Given an array representing a row of ‘SEATS’, where ‘SEATS[i]’ = 1 represents a person sitting in the ith seat and ‘SEATS[i]’ = 0 represents the seat is empty, can you tell ninja the maximum possible distance to the closest person.
For example:
You are given ‘SEATS’ = {1, 0, 1, 0 , 0, 0, 1}. The answer will be 2 because if the ninja sits on the ‘SEAT[4]’, then the person on ‘SEAT[2]’ or the person on ‘SEAT[6]’ will be at a maximum distance of 2. If the ninja sits on any other empty seat, the nearest person's distance will be less than 2.
Input Format:
The first line contains an integer 'T' which denotes the number of test cases.
The first line of each test case contains an integer ‘N’ representing the length of the ‘SEATS’ array.

§ EXERCISE GOAL
Use the source extract on the 'SEATS' array to answer these short questions.
1. What does a value of 0 at 'SEATS[i]' represent?
2. In the case given, which seat does the ninja take to get the answer 2?
3. What does the integer 'T' denote?

§ AVAILABLE DATA

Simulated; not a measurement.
{"formula": "MgZnO2", "space_group": "P3m1", "property": "point defect", "of": {"defect": "F on O's site", "site": ["O", "1a", 0, 0, 0.6131]}, "method": {"name": "r²SCAN supercell at one k-point, searched from several starting structures in PBEsol, corrected for its size, and set against HSE06's band edges", "program": "VASP 6.6.1, with our DFT code for the band edges and the permittivity, and pydefect 0.10.1 for the correction", "known_error": "Twenty donors' levels were 0.15 eV from measured ones on average, but the seven deeper than 0.1 eV were 0.4 off and the worst 1.4; formation energies were 0.5 eV off for Schottky and Frenkel pairs, nearly all in halides, and a like calculation of neutral oxygen vacancies was 0.8 eV off."}, "notes": ["The remaining notes are on the crystal's structure and ground state.", "The gap of an oxide of Zn, Cd, In or tetravalent Sn in r²SCAN is often half the real one."], "caution": "Some of these results are doubtful; see the notes after them.", "structure": {"cell": {"a": 3.261, "c": 5.128}, "sites": [["Mg", "1a", 0, 0, 0], ["Zn", "1b", "1/3", "2/3", 0.4939], ["O", "1a", 0, 0, 0.6131], ["O", "1b", "1/3", "2/3", 0.1078]], "relaxed_in": "r²SCAN", "starting_structure": "a calculated one from the Materials Project"}, "values": {"host_band_gap_eV": 3.54, "stable_charges": [1, 0], "transition_levels": [{"charges": "+1/0", "above_valence_band_eV": 3.46, "below_conduction_band_eV": 0.08, "kind": "shallow donor"}], "formation_energy_with_fermi_level_at_valence_band_top_eV": {"+1": -1.94, "0": 1.52, "-1": 5.67}, "formation_energy_with_fermi_level_in_mid_gap_eV": -0.17, "growth_for_these_energies": {"favours_the_defect": "most", "chemical_potentials_from_elements_at_0_K_eV": {"F": -4.42, "O": -3.27}, "in_equilibrium_with": ["the phases into which the crystal would decompose, in its place", "elemental Zn", "solid MgF₂ from the Materials Project"]}}, "ground_state": {"method": "r²SCAN", "program": "our DFT code", "energy_above_hull_meV_per_atom": 53, "magnetic_order": "none"}, "notes_on_the_results": {"notes": ["Charges from +1 to −1 were calculated, in a supercell of 72 atoms whose images lie 9.8 Å apart. There, at one mean-value k-point, away from Γ, VASP relaxed ten defect structures with PBEsol, and then, with r²SCAN, the best at each charge that the defect held. A relaxation stops, often at its first step in the second functional, once it is predicted to gain under 4 meV more in the first or 8 meV in the second, and that gain is counted. One that runs out of steps may have up to 50 meV left. The size correction (after Kumagai and Oba) uses a static permittivity of 7.0 to 7.5 by axis. Of two sites it is on the one that is lowest at a charge of +1, by 0.02 eV in PBEsol. Its other charges were started only there, and on another site its levels may differ.", "Aligned by the mean electrostatic potential, HSE06's valence-band top lies 0.92 eV below r²SCAN's, and its conduction-band bottom 0.30 eV above r²SCAN's, whose gap is 2.31 eV with the supercell's settings. Unless it is said below, a deep level stays put while those edges move, so its depth changes by that edge's shift.", "The level (+1/0) is shallow: no deeper state of its electron was found by a search that began in PBEsol, and a hydrogen-like model with a calculated band mass of 0.29 free-electron masses binds it by roughly 0.076 eV. No negative state was found to be stable in the gap (though the crossing (+1/−1) lies only 0.27 eV inside the conduction band).", "At a charge of +1, it has 1 Mg at 2.02 Å and 3 Zn at 2.22 Å, where O had 1 Mg at 1.98 Å and 3 Zn at 1.98 Å.", "At a charge of −1 it or the atoms near it can rearrange, but the best such structure that was found misses being stable by 0.62 eV where it comes nearest: it has 3 Mg at 1.95 to 2.16 Å and 2 Zn at 2.33 to 2.36 Å, where O had 1 Mg at 1.98 Å and 3 Zn at 1.98 Å (of which 1 Zn is now 3.45 Å away), and lies 1.8 Å off the site.", "These energies put the crystal 53 meV per atom above its competing phases of other formulas, so it is taken as level with them, which narrows the chemical potentials' range or fixes them.", "At a charge of −1 the extra electrons spread widely from each of the search's usual starting structures that settled in PBEsol, whose conduction band lies too low. So four distorted starting structures were relaxed again at a k-point where that band lies 1.31 eV higher. The lowest structure that kept those electrons localised was relaxed in r²SCAN at the usual k-point, and kept them there too.", "F₂ and O₂ are taken as no richer than at 1000 K and 1 bar, and all else is at 0 K. With the Fermi level less than 1.94 eV above the valence-band top its energy is below zero, so it would form until it had pushed the Fermi level back. No growth is in equilibrium with so unstable a crystal. Its own atoms' chemical potentials are on average 0.05 eV higher than those that are used, and one element's may be several times that, which would shift the formation energies, but not the levels.", "Only the nearest neighbours are listed, so longer bonds may be left out. HSE06 often makes so wide a gap too narrow, by a few tenths of an eV or, in the widest, by over 2 eV, so levels may lie further from one edge or both than is given, and one just inside the true gap may be missed. The edges' error also passes into the formation energies of charged states, and of those with a shallow or localised carrier.", "Another form of this crystal is 3 meV per atom lower, so this one may be unstable to a distortion that this supercell can't hold."]}, "run_times": {"this_property": ["Our DFT code, r²SCAN single point (4 atoms, 240 k-points): 5 s on 4 vCPUs (AMD EPYC).", "Our DFT code, HSE06 single point (4 atoms, 240 k-points): 8 s on 16 vCPUs (AMD EPYC).", "Our DFT code, r²SCAN single point with band energies (4 atoms, 450 k-points, bands at 4 k-points): 6 s on 4 vCPUs (AMD EPYC).", "Our DFT code, r²SCAN DFPT Γ-point phonons, permittivity and Born charges with their ground state (4 atoms, 384 k-points, further k-points of its own for the field's response): 30 s on 4 vCPUs (Intel Xeon Platinum 8488C).", "pydefect, finite-size charge corrections, 10 runs: 2 to 3 s each on 4 vCPUs, summing to 21 s.", "Its runs, timed or not, include those on the perfect crystal, and any on an element, but not those behind its hull of competing phases."]}}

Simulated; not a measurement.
{"formula": "KTl2PuCl6", "space_group": "P2_1/c", "property": "orbital make-up of the electronic states", "method": {"name": "r²SCAN+U (U = 1 eV on Pu), with Löwdin's projections of the states", "program": "dft", "known_error": "We haven't tested it with a U on an f shell, and without a U another choice of orbitals often changes a share by 10 to 60% of itself, and typically moves a centre by 0.1 eV, or by 0.3 for an early metal's d and 0.7 for a metal's p."}, "notes": ["The DFT code projects the states on free atoms' orbitals, made orthogonal by Löwdin's method, and our own script averages over energy, so counts and shares are approximate.", "A shell's centre is the mean energy of the middle 80% of its filled states, over all its element's atoms, and its marks are the means around their 10% and 90% points. Its count includes its share of the bonds, so a formally empty shell has one too.", "Energies are from the valence-band top, and states are counted down to −12 eV, or −17 for K 3p, Tl 6s, Tl 6p, Pu 6d and Cl 3p. A shell may have gaps between its marks, so its centre is a mean and needn't be a level. Weight in a distant band can pull a mark far out, and the centre too.", "The U lowers the filled states of the shell that it acts on and raises the empty ones, so these figures depend on its size.", "In reality the 5f states of Pu are much changed by spin–orbit coupling and by correlation, which are left out, so their figures are only a rough guide.", "The shares of the highest filled and the lowest empty state are means over any states that are degenerate with them. Those within 0.3 eV can differ, since a flatter band nearby can outweigh that state.", "The rest of the states lies in shells that aren't named, such as most elements' outer s, or in no orbital, as between the atoms. Most metals' empty p shells aren't projected on, so their neighbours' counts and shares take in part of that weight.", "The d shell of Pu is wide enough to take in part of the neighbours' states, so its weight in the filled states can be too high.", "These states are calculated without spin–orbit coupling, which would split Tl 6p.", "The remaining notes are on the crystal's structure and ground state.", "With spin–orbit coupling a gap in r²SCAN+U is usually too narrow, so it needn't be nearer the real one than the gap without.", "r²SCAN+U can choose the wrong magnetic order, or give one to a crystal that really has none."], "caution": "The crystal's structure or ground state is in some doubt; see the notes after the results.", "structure": {"cell": {"a": 7.412, "b": 8.185, "c": 12.709, "beta": 122.31}, "sites": [["K", "2a", 0, 0, 0], ["Tl", "4e", 0.2074, 0.077, 0.7374], ["Pu", "2d", 0.5, 0, 0.5], ["Cl", "4e", 0.1486, 0.1686, 0.4556], ["Cl", "4e", 0.2575, 0.7193, 0.4243], ["Cl", "4e", 0.3974, 0.0591, 0.2632]], "relaxed_in": "r²SCAN+U (U = 1 eV on Pu)", "starting_structure": "a calculated one from the Alexandria database"}, "values": {"filled_shells": {"K 3p": {"electrons_per_atom": 6.0, "centre_eV": -12.79, "lower_mark_eV": -12.8, "upper_mark_eV": -12.8}, "Tl 6s": {"electrons_per_atom": 1.9, "centre_eV": -3.9, "lower_mark_eV": -5.1, "upper_mark_eV": -1.4}, "Tl 6p": {"electrons_per_atom": 0.6, "centre_eV": null, "lower_mark_eV": null, "upper_mark_eV": -2.3}, "Pu 6d": {"electrons_per_atom": 1.8, "centre_eV": null, "lower_mark_eV": null, "upper_mark_eV": -2.6}, "Pu 5f": {"electrons_per_atom": 5.2, "centre_eV": -0.55, "lower_mark_eV": -2.3, "upper_mark_eV": 0.0}, "Cl 3p": {"electrons_per_atom": 5.5, "centre_eV": -2.67, "lower_mark_eV": -3.7, "upper_mark_eV": -1.8}}, "shares_within_0.3_eV_of_the_valence_band_top_percent": {"Pu 5f": 92, "Cl 3p": 7, "the rest": 1}, "shares_within_0.3_eV_of_the_conduction_band_bottom_percent": {"Pu 5f": 92, "Cl 3p": 6, "the rest": 1}, "shares_of_the_highest_filled_state_percent": {"Pu 5f": 97, "Cl 3p": 1, "Tl 6s": 1}, "shares_of_the_lowest_empty_state_percent": {"Pu 5f": 93, "Cl 3p": 5, "the rest": 2}, "other_spins_edge_below_the_valence_band_top_eV": 1.2, "other_spins_edge_above_the_conduction_band_bottom_eV": 1.51, "top_and_bottom_have_opposite_spins": false}, "ground_state": {"method": "r²SCAN+U", "program": "dft", "energy_above_hull_meV_per_atom": 22, "magnetic_order": "ferromagnetic", "kind_of_order_is_decided_in_this_method": false}, "notes_on_the_results": {"notes": ["Part of Tl 6p lies far down, among the s bands, which pull its lower mark down to −14.8 eV, and can pull its centre too, which comes out at −4.79 eV, so neither is given as a value.", "Part of Pu 6d lies far down, among the s bands, which pull its lower mark down to −15.0 eV, and can pull its centre too, which comes out at −5.88 eV, so neither is given as a value.", "The highest energy at which K 3p holds most of the states is −12.75 eV, and the next band begins 2.20 eV above that.", "The remaining notes are on the crystal's structure and ground state.", "The ground state's moments on plutonium are the spins alone, without the orbital moments that spin–orbit coupling brings. The real moments on plutonium, and their order, may be quite different, or they may vanish.", "The magnetic order is undecided, since the lowest states are too close to rank with confidence. The spins lie 7.4 Å or more apart and hardly couple, so they would be paramagnetic at all but the lowest temperatures.", "The electrons with a U may settle in several states, and this is the lowest that a search found in this cell."]}, "run_times": {"this_property": ["r²SCAN+U single point with density of states (20 atoms, 36 k-points, 336-point k-mesh for the density of states, spin-polarised): 2.3 min on 16 vCPUs (Intel Xeon)."]}}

§ OUTPUT OF THE EXERCISE
1. That the seat is empty.
2. 'SEAT[4]'.
3. The number of test cases.